HOW TO INVEST IN THE COMPANY

Individual investors can buy and sell shares in the Company directly through a stockbroker or indirectly through a lawyer, accountant or other professional adviser. Alternatively, for retail clients, shares can be bought directly through Aberdeen Standard Investments' Plan for Children, Investment Trust Share Plan or Investment Trust ISA.

Aberdeen Standard Investments Plan for Children

Aberdeen Standard Investments runs an Investment Plan for Children (the "Children's Plan") which covers a number of investment companies under its management including the Company. Anyone can invest in the Children's Plan, including parents, grandparents and family friends (subject to the eligibility criteria as stated within the terms and conditions). All investments are free of dealing charges on the initial purchase of shares, although investors will suffer the bid-offer spread, which can, on some occasions, be a significant amount. Lump sum investments start at £150 per trust, while regular savers may invest from £30 per month. Selling costs are £10 + VAT. There is no restriction on how long an investor need invest in the Children's Plan, and regular savers can stop or suspend participation by instructing Aberdeen Standard Investments in writing at any time. In common with other schemes of this type, all investments are held in nominee accounts. Investors have full voting and other rights of share ownership.

Aberdeen Standard Investments Trust Share Plan

Aberdeen Standard Investments runs a Share Plan (the "Plan") through which shares in the Company can be purchased. There are no dealing charges on the initial purchase of shares, although investors will suffer the bid-offer spread, which can, on some occasions, be a significant amount. Lump sum investments start at £250, while regular savers may invest from £100 per month. Selling costs are £10 + VAT. There is no restriction on how long an investor need invest in a Plan, and regular savers can stop or suspend participation by instructing Aberdeen Standard Investments in writing at any time. In common with other schemes of this type, all investments are held in nominee accounts. Investors have full voting and other rights of share ownership.
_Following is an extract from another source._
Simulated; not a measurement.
{"formula": "Na4AgF5", "space_group": "Immm", "property": "point defect", "of": {"defect": "interstitial Na"}, "method": {"name": "r²SCAN supercell at one k-point, searched from several starting structures in PBEsol, corrected for its size, and set against HSE06's band edges", "program": "VASP 6.6.1, with our DFT code for the band edges and the permittivity, and pydefect 0.10.1 for the correction"}, "notes": ["Charges from +1 to −1 were calculated, in a supercell of 60 atoms whose images lie 9.8 Å apart. There, at one mean-value k-point, away from Γ, VASP relaxed seven defect structures with PBEsol, and then, with r²SCAN, the best at each charge that the defect held. A relaxation stops, often at its first step in the second functional, once it is predicted to gain under 4 meV more in the first or 8 meV in the second, and that gain is counted. One that runs out of steps may have up to 50 meV left. The size correction (after Kumagai and Oba) uses a static permittivity of 5.4 to 6.7 by axis.", "F₂ is taken as no richer than at 1000 K and 1 bar, and all else is at 0 K.", "Only its likeliest places were calculated, so a lower one may have been missed. Only the nearest neighbours are listed, so longer bonds may be left out. HSE06 often makes so wide a gap too narrow, by a few tenths of an eV or, in the widest, by over 2 eV, so levels may lie further from one edge or both than is given, and one just inside the true gap may be missed. The edges' error also passes into the formation energies of charged states, and of those with a shallow or localised carrier.", "The remaining notes are on the crystal's structure and ground state.", "r²SCAN puts Cu's and Ag's filled d levels too high, so such a compound's gap is typically 1 to 2 eV too narrow, and can close."], "caution": "Some of these results are doubtful; see the notes after them.", "structure": {"cell": {"a": 3.266, "b": 4.675, "c": 16.746}, "sites": [["Na", "4i", 0, 0, 0.2043], ["Na", "4i", 0, 0, 0.3977], ["Ag", "2a", 0, 0, 0], ["F", "2d", 0.5, 0, 0.5], ["F", "4j", 0.5, 0, 0.1116], ["F", "4j", 0.5, 0, 0.3012]], "relaxed_in": "r²SCAN", "starting_structure": "a calculated one, made by putting other elements into a structure from the Materials Project or the Crystallography Open Database and relaxing it with the learned potential PET-OMat"}, "values": {"host_band_gap_eV": 3.68, "stable_charges": [1, 0], "further_charges_may_be_stable": true, "transition_levels": [{"charges": "+1/0", "above_valence_band_eV": null, "below_conduction_band_eV": null}], "formation_energy_with_fermi_level_at_valence_band_top_eV": {"+1": 2.44, "0": null, "-1": 8.3}, "formation_energy_with_fermi_level_in_mid_gap_eV": 4.27, "growth_for_these_energies": {"favours_the_defect": "most", "chemical_potentials_from_elements_at_0_K_eV": {"Na": -3.97}, "in_equilibrium_with": ["the phases into which the crystal would decompose, in its place", "solid NaF from the Materials Project", "solid NaAgF₂ (structure by analogy)", "solid NaAg₄F₄ from our own calculations"]}, "opposite_growth": {"chemical_potentials_from_elements_at_0_K_eV": {"Na": -4.11}, "in_equilibrium_with": ["the phases into which the crystal would decompose, in its place", "solid NaF from the Materials Project", "solid NaAgF₂ (structure by analogy)", "solid Na₂AgF₄ from the Materials Project"], "adds_to_formation_energy_eV": 0.14}, "unpaired_electrons": {"+1": 0, "0": 1}}, "ground_state": {"method": "r²SCAN", "program": "our DFT code", "energy_above_hull_meV_per_atom": 15, "magnetic_order": "none"}, "notes_on_the_results": {"notes": ["Aligned by the mean electrostatic potential, HSE06's valence-band top lies 1.03 eV below r²SCAN's, and its conduction-band bottom 0.46 eV above r²SCAN's, whose gap is 2.19 eV with the supercell's settings. Unless it is said below, a deep level stays put while those edges move, so its depth changes by that edge's shift.", "It isn't known whether the defect can turn negative.", "At a charge of +1, it has 4 F at 2.05 to 2.10 Å, 3 Na at 2.45 Å and 1 Ag at 2.50 Å. At a charge of 0 the defect has the localised electron. It is shared by two Ag, which close from 3.30 to 2.91 Å and hold 35% and 14% of its orbital.", "At a charge of −1 it or the atoms near it can rearrange, but the best such structure that was found misses being stable by 0.08 eV where it comes nearest: it has 4 F at 2.07 to 2.21 Å and 1 Na at 2.52 Å, and 3 Ag atoms have moved 0.6 to 0.8 Å off their sites.", "These energies put the crystal 15 meV per atom above its competing phases of other formulas, which is within the functional's error, so it is taken as level with them, which narrows the chemical potentials' range or fixes them. From its element at 0 K, whatever else that would form, it costs 3.97 eV less.", "The following capture's numbers are only for information, and aren't settled, since the energy of one of its two charges isn't. At a charge of 0 the defect can capture a hole from the valence-band top, which frees 2.10 eV. The atoms then move, by 6.5 amu^½ Å in mass-weighted distance, and give 1.25 eV to phonons, so the emission peaks at 0.85 eV. Of that relaxation, 0.60 eV is the correction for the cell's size, mostly for the ions' polarisation beyond it. The motion and its forces are only those within the cell. By the forces that set off that motion, the phonons' mean energy is 34 meV, and so the Huang–Rhys factor is 37. That makes the band 0.48 eV wide at half its height in the cold, and 0.64 eV at 300 K. The two states' parabolas cross 0.15 eV up, which is the classical barrier to capture without light. Any error in HSE06's gap passes into these energies.", "At a charge of 0 the electron is loosely trapped. In our tests such ones came out up to 1.1 eV deeper than in HSE06, so that charge's energy and levels aren't settled.", "These numbers aren't settled, and are only for information. With the Fermi level at the valence-band top, the formation energy came out at 4.54 eV at a charge of 0. A localised carrier's energy is from an orbital of the distorted cell without it, and moves with its band edge from r²SCAN to HSE06. Counted from the valence-band top, the runs put the level (+1/0) at 2.10 eV."], "on_the_method": {"known_error": "This sort of defect wasn't checked systematically, but donors' levels deeper than 0.1 eV were 0.4 eV from measured ones on average, and anion vacancies' 0.6 eV; formation energies were 0.5 eV off for Schottky and Frenkel pairs, nearly all in halides, and a like calculation of neutral oxygen vacancies was 0.8 eV off."}}, "run_times": {"this_property": ["Our DFT code, r²SCAN single point (10 atoms, 80 k-points): 6 s on 4 vCPUs (Intel Xeon).", "Our DFT code, HSE06 single point with band energies (10 atoms, 100 k-points, bands at 1 k-point): 17 s on 16 vCPUs (AMD EPYC).", "Our DFT code, r²SCAN single point with band energies (10 atoms, 200 k-points, bands at 4 k-points): 12 s on 4 vCPUs (Intel Xeon).", "Our DFT code, r²SCAN DFPT Γ-point phonons, permittivity and Born charges with their ground state (10 atoms, 80 k-points, further k-points of its own for the field's response): 33 s on 16 vCPUs (Intel Xeon).", "pydefect, finite-size charge corrections, 11 runs: 2 to 3 s each on 4 vCPUs (AMD EPYC), summing to 23 s.", "Its runs, timed or not, include those on the perfect crystal, and any on an element, but not those behind its hull of competing phases."]}}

Aberdeen Standard Investments Trust ISA

Aberdeen Standard Investments operates an Investment Trust ISA ("ISA") through which an investment may be made of up to £20,000 in the tax year 2020/2021.
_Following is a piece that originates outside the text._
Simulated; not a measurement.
{"formula": "MgTiO3", "space_group": "R3c", "property": "point defect", "of": {"defect": "O vacancy"}, "method": {"name": "HSE06 supercell at one k-point, with the atoms held where r²SCAN left them after a search in PBEsol, and corrected for its size", "program": "VASP 6.6.1, with our DFT code for the band gap and the permittivities, and pydefect 0.10.1 for the correction", "known_error": "Seven anion vacancies' levels were 0.5 eV from measured ones on average."}, "notes": ["Charges from +2 to 0 were calculated, in a supercell of 80 atoms whose images lie 10.1 Å apart. There, at one mean-value k-point, away from Γ, VASP relaxed six defect structures with PBEsol, and then, with r²SCAN, the best at each charge that the defect held. A relaxation stops, often at its first step in the second functional, once it is predicted to gain under 4 meV more in the first or 8 meV in the second, and that gain is counted. One that runs out of steps may have up to 50 meV left. The size correction (after Kumagai and Oba) uses a static permittivity of 17 to 24 by axis.", "In such a compound of Ti, HSE06's gap may be too wide as well as too narrow, and the levels' depths err with it.", "The remaining notes are on the crystal's structure and ground state.", "In a wide-gap oxide of Ti, V, Nb, Ta, Mo or W, the gap in r²SCAN is typically 0 to 15% below the measured edge of absorption, by our tests."], "caution": "Some of these results are doubtful; see the notes after them.", "structure": {"cell": {"a": 5.069, "c": 13.74}, "sites": [["Mg", "6a", 0, 0, 0], ["Ti", "6a", 0, 0, 0.2141], ["O", "18b", 0.0426, 0.3465, 0.2735]], "relaxed_in": "r²SCAN", "starting_structure": "a calculated one from the Materials Cloud three-dimensional crystals database, as copied in the data set Massive Atomic Diversity"}, "values": {"host_band_gap_eV": 5.11, "stable_charges": [2, 1, 0], "further_charges_may_be_stable": true, "transition_levels": [{"charges": "+2/+1", "above_valence_band_eV": 3.75, "below_conduction_band_eV": 1.36}, {"charges": "+1/0", "above_valence_band_eV": 4.27, "below_conduction_band_eV": 0.84}]}, "ground_state": {"method": "r²SCAN", "program": "our DFT code", "energy_above_hull_meV_per_atom": 21, "magnetic_order": "none"}, "notes_on_the_results": {"notes": ["VASP then ran HSE06 on three of the defect's structures and on the perfect cell, with the atoms held. Those are the states that were stable in r²SCAN or might become so, and the hybrid hasn't tested any other charge. The valence-band top is the perfect cell's highest level, moved by r²SCAN's step from its k-point to the true top, and the gap of 5.1 eV is HSE06's by our DFT code.", "As the Fermi level rises through the gap, the defect's charge goes from +2 to +1, then 0. (+2/+1) lies 3.75 eV above the valence-band top and 1.36 eV below the conduction-band bottom. (+1/0) lies 4.27 eV above the valence-band top and 0.84 eV below the conduction-band bottom. No negative state was found to be stable in the gap.", "Counting from the valence-band top, the study from r²SCAN's energies, in the same gap, has (+2/+1) at 3.64 eV; (+1/0) at 4.14 eV.", "At a charge of +2, its 2 nearest Ti (at first 1.85 to 2.14 Å away) move by 0.1 to 0.4 Å outwards, and its 2 nearest Mg (at first 2.05 to 2.14 Å away) move about 0.2 Å outwards. At a charge of +1, with one unpaired electron and 63% of the atoms' spin on one Ti, its 2 nearest Ti (at first 1.85 to 2.14 Å away) move about 0.15 Å outwards, and its 2 nearest Mg (at first 2.05 to 2.14 Å away) move about 0.1 Å outwards. At a charge of 0, its 2 nearest Ti (at first 1.85 to 2.14 Å away) move about 0.05 Å outwards, and its 2 nearest Mg (at first 2.05 to 2.14 Å away) move by under 0.05 Å on average.", "No run was made at a negative charge, since the search stops where PBEsol shows no level of the defect's own for more electrons, so such a state isn't ruled out.", "The remaining notes are on the crystal's structure and ground state.", "The crystal lies 21 meV per atom above another structure of this formula, a measured one (COD 9003758) in space group R-3."]}, "run_times": {"this_property": ["Our DFT code, r²SCAN single point (10 atoms, 108 k-points): 6 s on 4 vCPUs (AMD EPYC).", "Our DFT code, HSE06 single point with band energies (10 atoms, 4×4×4 k-mesh, bands at 4 k-points): 18 s on 16 vCPUs (AMD EPYC).", "Our DFT code, r²SCAN single point with band energies (10 atoms, 6×6×6 k-mesh, bands at 4 k-points): 10 s on 4 vCPUs (AMD EPYC).", "Our DFT code, r²SCAN DFPT Γ-point phonons, permittivity and Born charges with their ground state (10 atoms, 108 k-points, further k-points of its own for the field's response): 14 s on 16 vCPUs (AMD EPYC).", "pydefect, finite-size charge corrections, 8 runs: 2 to 4 s each on 4 vCPUs, summing to 22 s.", "Its runs, timed or not, include those on the perfect crystal, and the semilocal search for the defect's structures."]}}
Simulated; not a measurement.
{"formula": "ErMnNi4", "space_group": "F-43m", "property": "optical response and colour of a metal", "method": {"name": "r²SCAN", "program": "our DFT code", "known_error": "In our tests on 21 metals, its reflectance near 633 nm missed the measured one by 4 percentage points in the median, but by 19 to 28 in copper, TiN and AuAl₂, and in an earlier test by 38 in VN."}, "notes": ["The spectrum is that of independent particles, without local fields or spin–orbit coupling. The free electrons' damping isn't calculated, but taken as 0.1 eV. The transitions between bands are smeared by 0.1 eV, and their lifetimes, which would smooth peaks and dips, are left out.", "A reflectance is a flat surface's at normal incidence, and the colour is that of its mirror reflection in daylight. They and ε are means over polarisations. The film is free-standing and has that mean ε, and the sunlight is AM1.5G. The sphere is far smaller than the wavelength, and a value for a range is a mean over photon energy.", "These are the figures of the magnetic order that is given, and can change much with that order. The plasma energy and colour can be far off if the moments are false. The 4f electrons of Er are held in the core, so every transition from or to them is missing.", "The lowest plasmon is taken as the first energy at which ε₁ rises through zero with an ε₂ under 2, or under 5 if that zero is sharp. The strongest peak of energy loss can lie far higher. Over 8 eV ε₁ often grazes zero, so the plasmon can be many eV wide, and another zero could have counted. Its energy hasn't been tested against measurement.", "The remaining notes are on the crystal's structure and ground state.", "Er is calculated as trivalent, with its 4f electrons held in the core, so their moment and levels are left out. Its PAW file is pslibrary's, regenerated with an added f projector that was set by agreement with VASP.", "r²SCAN can give a metal moments that are too large, or that the real one lacks, and can choose the wrong order."], "structure": {"cell": {"a": 6.842}, "sites": [["Er", "4a", 0, 0, 0], ["Mn", "4c", 0.25, 0.25, 0.25], ["Ni", "16e", 0.624, 0.624, 0.624]], "relaxed_in": "r²SCAN", "starting_structure": "a calculated one from the Materials Project"}, "values": {"unscreened_plasma_energy_of_free_electrons_eV": 3.64, "lowest_plasmon_eV": 9.84, "interband_onset_eV": null, "reflectance_percent": {"450 nm": 54, "550 nm": 65, "633 nm": 68, "650 nm": 68}, "permittivity_at_633_nm": {"ε1": -13, "ε2": 23}, "interband_ε2": {"0.5 eV": 66, "0.75 eV": 60, "1 eV": 62, "1.25 eV": 39, "1.5 eV": 37, "2 eV": 22, "3 eV": 10, "5 eV": 7.4}, "plasmonic_quality_−ε1/ε2_at_633_nm": 0.55, "colour_CIELAB": {"L*": 84, "a*": 0, "b*": 8, "C*": 9}, "sunlight_absorbed_by_an_opaque_piece_percent": 35, "daylight_through_a_10_nm_film_percent": 24, "absorption_of_a_small_sphere_in_water_um2_per_um3": {"400 to 700 nm": 18, "700 to 1350 nm": 3.5}, "mean_interband_ε2_from_800_to_2500_nm": 52}, "ground_state": {"method": "r²SCAN", "program": "our DFT code", "energy_above_hull_meV_per_atom": 8, "magnetic_order_without_4f_moments": "ferromagnetic"}, "notes_on_the_results": {"notes": ["The mean ε₁ first rises through zero at 0.43 eV, but with an ε₂ of 74 that is too damped to count as a plasmon. The lowest zero that is sharp, or has little loss, is the plasmon at 9.84 eV.", "Up to 8 eV, the mean ε₂ of the transitions between bands has a local peak of 65 at 0.6 eV. It is already over 1 at 0.3 eV, the lowest energy that is looked at, so no onset is given. A clear window, in which it stays under 1 just above the plasmon, is looked for only where the plasmon lies under 5 eV.", "The absorption of a small sphere of it in water has no strong, clear peak between 0.5 and 5 eV, but rises to 65 μm² per μm³ by 5 eV. The sphere's plasmon needs ε₁ near −3.5 and a small ε₂."]}, "run_times": {"this_property": ["Our DFT code, r²SCAN single point with independent-particle optics (6 atoms, 10×10×10 k-mesh, 56 empty bands, spin-polarised): 6.4 min on 4 vCPUs (AMD EPYC)."]}}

There are no brokerage or initial charges for the ISA, although investors will suffer the bid-offer spread, which can, on some occasions, be a significant amount. Selling costs are £15 + VAT. The annual ISA administration charge is £24 + VAT, calculated annually and applied on 31 March (or the last business day in March) and collected soon thereafter either by direct debit or, if there is no valid direct debit mandate in place, from the available cash in the Plan prior to the distribution or reinvestment of any income, or, where there is insufficient cash in the Plan, from the sale of investments held in the Plan. Investors have full voting and other rights of share ownership. Under current legislation, investments in ISAs can grow free of capital gains tax.

ISA transfer

You can choose to transfer previous tax year investments to the Aberdeen Standard Investments Investment Trust ISA which can be invested in the Company while retaining your ISA wrapper. The minimum lump sum for an ISA transfer is £1,000 and is subject to a minimum per trust of £250.

LITERATURE REQUEST SERVICE

For literature and information on the Investment Plan for Children, Share Plan, ISA or ISA Transfer including application forms for the Company and the Manager's investment trust products, please contact:

Aberdeen Standard Investments Trust Administration PO Box 11020 Chelmsford Essex CM99 2DB Tel: 0808 500 00 40 (free when dialling from a UK landline)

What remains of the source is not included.